This is typical of the whole Bonanzle approach to business. Friendly, informational, non-confrontational, co-operative, helpful, as in giving a link to the batch editor.

Bonanzle really does get it, we are all, sellers, buyers and management on the site for the same reason, to buy and sell.

This does not mean they are wussy or ineffectual, they weed out the dubious quite rapidly, and have been known to impose time outs on both parties in forum spats.

This is news? I got the same email…so I changed my listings in a snap with the handy dandy batch editor.

So the company (a very large well known company) didn’t want us using their tm term, and they haven’t busted everyone on the net yet…so what?

Maybe they’re just beginning.

Even violations on eBay are sporadic. They can’t bust everyone all the time…but they get some, some of the time.

That’s life. This isn’t news.

Oh, sorry…I just saw at the very end that the gist of your article is how cool Bonanzle is for not punishing sellers, but helping them comply with laws in a friendly manner….ok, cool

Woulda been nice if the writer had highlighted that point towards the beginning of this article…may I kindly suggest a writing class refresher course?

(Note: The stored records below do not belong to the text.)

Estimates, from a fitted model

For each compound: ML-estimated enthalpy of formation [eV/atom]; ML-estimated bulk modulus [GPa]; ML-estimated Debye temperature θ_D [K]; ML-estimated melting point [kelvins]
Fe₂Ba: 0.20, 45, 182, 1084
Ca₁.₇₁₁₁Mg₀.₀₅₂₉H₂.₅₂₉I (P3̄m1, trigonal): -1.0, 29, 305, 1102
Dy3HoO6: -3.9, 150, 383, 2596
Rb₂Zn₂Ni₄AsF₁₇: -2.5, 60, 357, 1138
Ho₆O: -0.9, 58, 209, 1694
K₂PtI₄ (P4/mmm, tetragonal): -1.1, 11, 114, 765
Te₃Y₂: -1.6, 39, 207, 1798
I-43m Yb5Mg24: -0.08, 36, 297, 908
ML-r2SCAN+U gives monoclinic Fe2InO15Sc3W3 (C2/m) a CBM effective mass of 3 m0.

ML-r²SCAN predicts that orthorhombic Ba2CaCr3Mg6N12 (Pmn21) has a CBM effective mass of 4 m0.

Q: What does ML-r2SCAN meta-GGA give for BaCa2La (P4/mmm)?
A: The plasma energy is 1.88 eV.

I know I’m busy and attention span is shorter than a dragonfly caught up in a wind…so skimming and speed reading are the norm. I’m sure I’m not the only one.

The title of the article says exactly what the article is about…..huh..

So, your first comment was an immediate, knee-jerk reaction without having read the entire article.

Then, when you realized YOUR mistake, instead of apologizing, you turned YOUR error into an insult by telling him to take a refresher course in writing. Despite the fact that the title of the article says it all.

What, do you have your Bitch Dial set to automatic or something? Jeez.

Here is a similar story

The court denied plaintiffs’ motion for a permanent injunction in part because plaintiffs failed to establish irreparable harm. Since defendant’s infringement was from manufacturing — not sales — in the U.S. and defendant could quickly relocate to Mexico, plaintiffs failed to show that continued manufacturing infringement in the U.S. would cause irreparable harm. “[Plaintiffs] must establish that [defendant’s] manufacturing operations in the United States are continuing and will continue to cause irreparable harm if not enjoined. [Plaintiffs], however, [do] not appear to dispute that [defendant] would be able to move its remaining manufacturing operations to Mexico almost immediately if the court enjoined it from continuing to manufacture its products in the United States.”